The chassis has acquired more little tubes, gussets and various other bits such as the steering column and pedals. The lack of mounting brackets for a range of things makes a lot of this guesswork, and hopefully I haven't glued something in that will interfere with some future installation. Particularly challenging will be the front suspension, which, in the absence of locating pins, leads to the possibility that wheels won't line up right with the fender openings.

Brownie points if you can spot the error in the chassis.

As I will be away for a few days on business, I also got brave and painted the body so that it would have time to dry before I get back late in the week. In the end, I picked Tamiya's TS-9 British Green, much darker than the pictures on the Profil 24 website but closer to what I've seen in online pictures. Of course digital pictures on a computer screen can be deceiving, and these pictures look darker than the car appears to the eye; this close approximation of BRG suits the car well and I won't worry about authenticity too much.

PS if you were looking for the error in the plug wiring in the last post about the DBR1, here it is: online photographs of restored DBR1's show that the left-hand distributor connects to the forward plug in any given cylinder, but I cut one of my wires too short, so the left-hand distributor connects to the rearward plug on cylinder #3 - the wire wouldn't reach the forward plug, and couldn't be lengthened as it was already embedded in the distributor. Essentially the leads for the plugs for #3 are reversed. No one got it, so the Brownie points go back in the pot for someone else to earn.

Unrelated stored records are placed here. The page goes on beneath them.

Task: estimate the DFT-r2SCAN result for nitrogen substituting for oxygen in amorphous indium gallium zinc oxide (In:Ga:Zn = 2:2:1) (site: O, original bonds: O–In 2.05 Å, O–In 2.07 Å, O–In 2.14 Å) (remark: a learned potential made the glass; not checked against measurements, and a related check on crystals missed; one site in one model).
Answer: E(1+/1-) - E_VBM 0.74 eV

Task: estimate the G₀W₀@r²SCAN + r²SCAN relaxation energies result for As substituting for Cd in hawleyite (CdS) (remark: a charge may not be stable; an unsure finite-size correction; not converged with the cell's size; not checked against measurements).
Answer: E(3+/2+) - E_VBM 0.47 eV

Q: What does r²SCAN+rVV10+SOC give for W-substitutional Al in freestanding ML 2H-WS2 (remark: such values missed their lab check)?
A: The E(1+/0) - E_VBM is -0.18 eV, the E_CBM - E(1+/0) is 1.90 eV, the (+1/0) charge transition level relative to the vacuum level is -5.91 eV, the E(0/1-) - E_VBM is 0.86 eV, the E_CBM - E(0/1-) is 0.85 eV and the (0/-1) charge transition level relative to the vacuum level is -4.86 eV.

Q: What does r²SCAN+rVV10 give for an adatom of K on free-standing monolayer 1T-PtSe2 (remark: depends on the cell's size; such values missed their lab check)?
A: The E(1+/0) - E_VBM is 1.20 eV, the E_CBM - E(1+/0) is 0.37 eV, the (+1/0) charge transition level relative to the vacuum level is -4.75 eV, the E(0/1-) - E_VBM is 1.92 eV, the E_CBM - E(0/1-) is -0.35 eV and the (0/-1) charge transition level relative to the vacuum level is -4.03 eV.

Task: estimate the G₀W₀@r²SCAN + r²SCAN relaxation energies result for Cr substituting for Al in ordered Sc0.125Al0.875N in Cm (alloy with ordered site occupancy, 2a crystallographic site with 4 adjacent nitrogen atoms, 1.91 Å away on average) (remark: less sure for a partly filled d or f shell; an unsure finite-size correction; the carriers may be the host's own; a charge may not be stable; the host's gap may be too narrow; not converged with the cell's size; not checked against measurements).
Answer: E(3+/2+) - E_VBM 0.42 eV

Task: estimate the r²SCAN+rVV10 result for S-substitutional Si in freestanding ML 2H-MoS2 (remark: such values missed their lab check).
Answer: E(0/1-) - E_VBM 0.81 eV, E_CBM - E(0/1-) 0.96 eV, (0/-1) charge transition level relative to the vacuum level -5.35 eV, E(1-/2-) - E_VBM 2.41 eV, E_CBM - E(1-/2-) -0.65 eV and (-1/-2) charge transition level relative to the vacuum level -3.75 eV

Q: What does HISS give for a vacant O site in m-ZrO2 (3-fold Zr-coordinated O site, mean distance 2.09 Å, total magnetic moment 0 μB for q = +2 and 1 μB for q = +1) (remark: this method missed its lab check)?
A: The E(2+/1+) - E_VBM is 4.29 eV and the E_CBM - E(2+/1+) is 1.85 eV.

Q: What does r²SCAN with HSE06 band edges give for interstitial Zn in Cu2O in Pn-3m (remark: a lower state may be missing; spin-orbit coupling matters here, and is left out)?
A: The E(1+/0) - E_VBM is 1.04 eV and the E_CBM - E(1+/0) is 1.00 eV.

Q: What does DFT-HSE06 give for interstitial Au in α-Al2O3 in R-3c (spin magnetic moments of 0 and 1 μB in charge states +1 and 0, respectively, metastable in charge state 0) (remark: one charge is never the lowest (negative U); it has rearranged away from the named sites)?
A: The E(1+/0) - E_VBM is 7.23 eV and the E_CBM - E(1+/0) is 0.88 eV.

Task: estimate the DFT-HSE06 result for interstitial Si in GaP (remark: a lower state may be missing; the guest may have taken a host atom's site; this method missed its lab check).
Answer: E(2+/0) - E_VBM 1.21 eV and E_CBM - E(2+/0) 1.05 eV

Task: estimate the r²SCAN+rVV10+SOC result for Mo on Te's site in free-standing monolayer 2H-MoTe2 (remark: such values missed their lab check).
Answer: E(0/1-) - E_VBM 0.74 eV, E_CBM - E(0/1-) 0.30 eV, (0/-1) charge transition level relative to the vacuum level -4.20 eV, E(1-/2-) - E_VBM 1.56 eV, E_CBM - E(1-/2-) -0.52 eV and (-1/-2) charge transition level relative to the vacuum level -3.39 eV

Task: estimate the PBEsol on r²SCAN geometries result for interstitial Ru in amorphous La2Si2O7 (mean of per-cell minimum-energy sites) (remark: not checked against measurements; a learned potential made the glass; this method may prefer other sites).
Answer: E(1+/0) - E_VBM 2.47 eV and E(0/1-) - E_VBM 3.18 eV

Q: What does DFT-r2SCAN give for interstitial Li in amorphous Zr2Al2O7 (mean of per-cell minimum-energy sites) (remark: not checked against measurements; a learned potential made the glass; charge or spin leaves the guest in some cells)?
A: The E(1+/0) - E_VBM is 3.58 eV.

Q: What does DFT-HSE06 give for interstitial Ir in monoclinic HfO2 in P2_1/c (total spin moment of 2 μB in the +5 charge state and 1 μB in the +4 charge state) (remark: an unsure charge correction; the host itself traps this carrier about as well)?
A: The E(5+/4+) - E_VBM is 0.02 eV and the E_CBM - E(5+/4+) is 5.70 eV.

Task: estimate the DFT-HSE06 result for interstitial Al in As2Se3 in C2/m (remark: a lower state may be missing; a charge may not be stable; this method missed its lab check).
Answer: E(3+/1+) - E_VBM 0.22 eV and E_CBM - E(3+/1+) 0.80 eV

Task: estimate the DD-RSH-CAM result for Rh on Ge's site in alpha-GeTe in R3m (remark: spin-orbit coupling matters here, and is left out; less sure for a partly filled d or f shell; a lower state may be missing; a charge may not be stable; this method missed its lab check).
Answer: E(1+/0) - E_VBM 0.05 eV and E_CBM - E(1+/0) 0.50 eV

Task: estimate the HSE06 (relaxed in HSE06) result for nitrogen substituting for oxygen in amorphous indium gallium zinc oxide (In:Ga:Zn = 4:1:1) (O site originally coordinated by four In atoms at 2.12, 2.15, 2.17 and 2.20 Å) (remark: a learned potential made the glass; not checked against measurements, and a related check on crystals missed; one site in one model).
Answer: E(1+/1-) - E_VBM 1.53 eV

Task: estimate the r²SCAN+rVV10+SOC result for Fe on Se's site in free-standing monolayer 2H-WSe2 (remark: such values missed their lab check).
Answer: E(1+/0) - E_VBM 0.30 eV, E_CBM - E(1+/0) 1.11 eV, (+1/0) charge transition level relative to the vacuum level -4.79 eV, E(0/1-) - E_VBM 1.30 eV, E_CBM - E(0/1-) 0.11 eV and (0/-1) charge transition level relative to the vacuum level -3.79 eV

Task: estimate the G₀W₀@r²SCAN + r²SCAN relaxation energies result for Ir substituting for Al in CuAu-ordered Ga0.5Al0.5As in P-4m2 (alloy with ordered site occupancies) (remark: spin-orbit coupling matters here, and is left out; less sure for a partly filled d or f shell; a lower state may be missing; not converged with the cell's size; not checked against measurements).
Answer: E(2+/1+) - E_VBM 0.38 eV

Task: estimate the dielectric-dependent range-separated hybrid r²SCAN result for Cl_Se point defect in 1L Janus MoSSe (2H), free-standing (remark: such values missed their lab check).
Answer: E(1+/0) - E_VBM 1.52 eV, E_CBM - E(1+/0) 1.07 eV, (+1/0) charge transition level relative to the vacuum level -4.81 eV, E(0/1-) - E_VBM 2.37 eV, E_CBM - E(0/1-) 0.22 eV and (0/-1) charge transition level relative to the vacuum level -3.96 eV

Q: What does dielectric-dependent range-separated hybrid r²SCAN give for Cl on an outer site of N in free-standing monolayer MoSi2N4 (remark: such values missed their lab check)?
A: The E(0/1-) - E_VBM is 2.00 eV, the E_CBM - E(0/1-) is 0.85 eV and the (0/-1) charge transition level relative to the vacuum level is -4.03 eV.

Q: What does DFT-HSE06 give for P substituting for Zr in ordered Hf0.5Zr0.5O2 in P2_1 (alloy with ordered site occupancies) (remark: the host's gap may be too narrow; this method missed its lab check)?
A: The E(1+/1-) - E_VBM is 3.33 eV and the E_CBM - E(1+/1-) is 2.42 eV.

Q: What does DFT-HSE06 give for C on Si's site next to interstitial H in β-Si3N4 in P63/m (in its lowest form at each charge) (remark: not checked against measurements)?
A: The E(1-/3-) - E_VBM is 4.56 eV, the ∂(ε(-1/-3) − E_VBM)/∂P is 26 meV/GPa and the ∂(E_CBM − ε(-1/-3))/∂P is -12 meV/GPa.

Task: estimate the DFT-HSE06 result for Au substituting for Ge in ordered Ge0.25Si0.75 in P-4m2 (alloy with ordered site occupancies) (remark: spin-orbit coupling matters here, and is left out; less sure for a partly filled d or f shell; this method missed its lab check).
Answer: E(1+/0) - E_VBM 0.28 eV, E_CBM - E(1+/0) 0.65 eV, E(0/1-) - E_VBM 0.55 eV and E_CBM - E(0/1-) 0.38 eV

Q: What does DD-r²SCAN give for Fe substituting for In in bixbyite In2O3 in Ia-3 (6-fold O-coordinated In site, mean distance 2.19 Å, total magnetic moment 4 μB for q = +1 and 5 μB for q = 0)?
A: The E(1+/0) - E_VBM is 0.95 eV and the E_CBM - E(1+/0) is 2.57 eV.

Task: estimate the HSE06 + a hydrogenic model with r²SCAN's band mass result for interstitial B in 1T-HfS2 in P-3m1 (remark: a lower state may be missing; the guest may have taken a host atom's site; not converged with the cell's size; this method missed its lab check).
Answer: E(3+/2+) - E_VBM 1.62 eV and E_CBM - E(3+/2+) 0.21 eV

Q: What does HISS give for As substituting for O in monoclinic Ga2O3 (O sublattice position coordinated by 3 Ga atoms, mean separation 1.87 Å, total spin magnetization 1 μB (charge state +2), 0 μB (charge state +1), metastable state of the +2 defect) (remark: one charge is never the lowest (negative U); this method missed its lab check)?
A: The E(2+/1+) - E_VBM is 1.73 eV and the E_CBM - E(2+/1+) is 3.67 eV.

Q: What does DD-RSH-CAM give for Ba substituting for Ti in rutile TiO2?
A: The E(0/2-) - E_VBM is 1.69 eV and the E_CBM - E(0/2-) is 2.38 eV.

Task: estimate the r²SCAN with HSE06 band edges result for interstitial Mg in CaF2 in Fm-3m (remark: a lower state may be missing; the guest may have taken a host atom's site; the carriers may be the host's own; the host's gap may be too narrow).
Answer: E(2+/0) - E_VBM 8.07 eV and E_CBM - E(2+/0) 1.37 eV

Q: What does DFT-HSE06 give for Cl-for-Bi substitution in a freestanding monolayer of BiOCl (remark: such values missed their lab check)?
A: The E(2+/0) - E_VBM is 0.75 eV, the E_CBM - E(2+/0) is 3.02 eV and the (+2/0) charge transition level relative to the vacuum level is -7.43 eV.

Task: estimate the G₀W₀@r²SCAN + r²SCAN relaxation energies result for a substitutional Pd dopant in Ge (remark: an unsure finite-size correction; spin-orbit coupling matters here, and is left out; less sure for a partly filled d or f shell; not converged with the cell's size; not checked against measurements).
Answer: E(0/1-) - E_VBM 0.50 eV

Q: What does DFT-HSE06 give for Ru substituting for Y in trigonal YOF (remark: less sure for a partly filled d or f shell; the host's gap may be too narrow)?
A: The E(3+/2+) - E_VBM is 0.99 eV, the E_CBM - E(3+/2+) is 5.64 eV, the E(2+/1+) - E_VBM is 1.94 eV, the E_CBM - E(2+/1+) is 4.68 eV, the E(1+/0) - E_VBM is 2.92 eV and the E_CBM - E(1+/0) is 3.71 eV.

PPS Brownie points are rather unique as they are occasionally allocated by Members of the Browne family, a notorious bunch of know-it-alls, in recognition of Browne-class levels of nit-picking. It takes one to know one ... given the rather large burden of proof required, they are very rarely awarded and are thus much prized by the infrequent grantees. You've got another crack at it as the chassis photo above shows another screwup.

1 comment:

  1. So no one spotted the error in the chassis, or if you did, you were too shy to point it out to me. In case you were wondering, here it is: the chassis rails that run front to back, either side of the engine and cockpit, are upside down. This makes location of the support for the front torsion bars, and thus the location of the front wheels, somewhat problematical.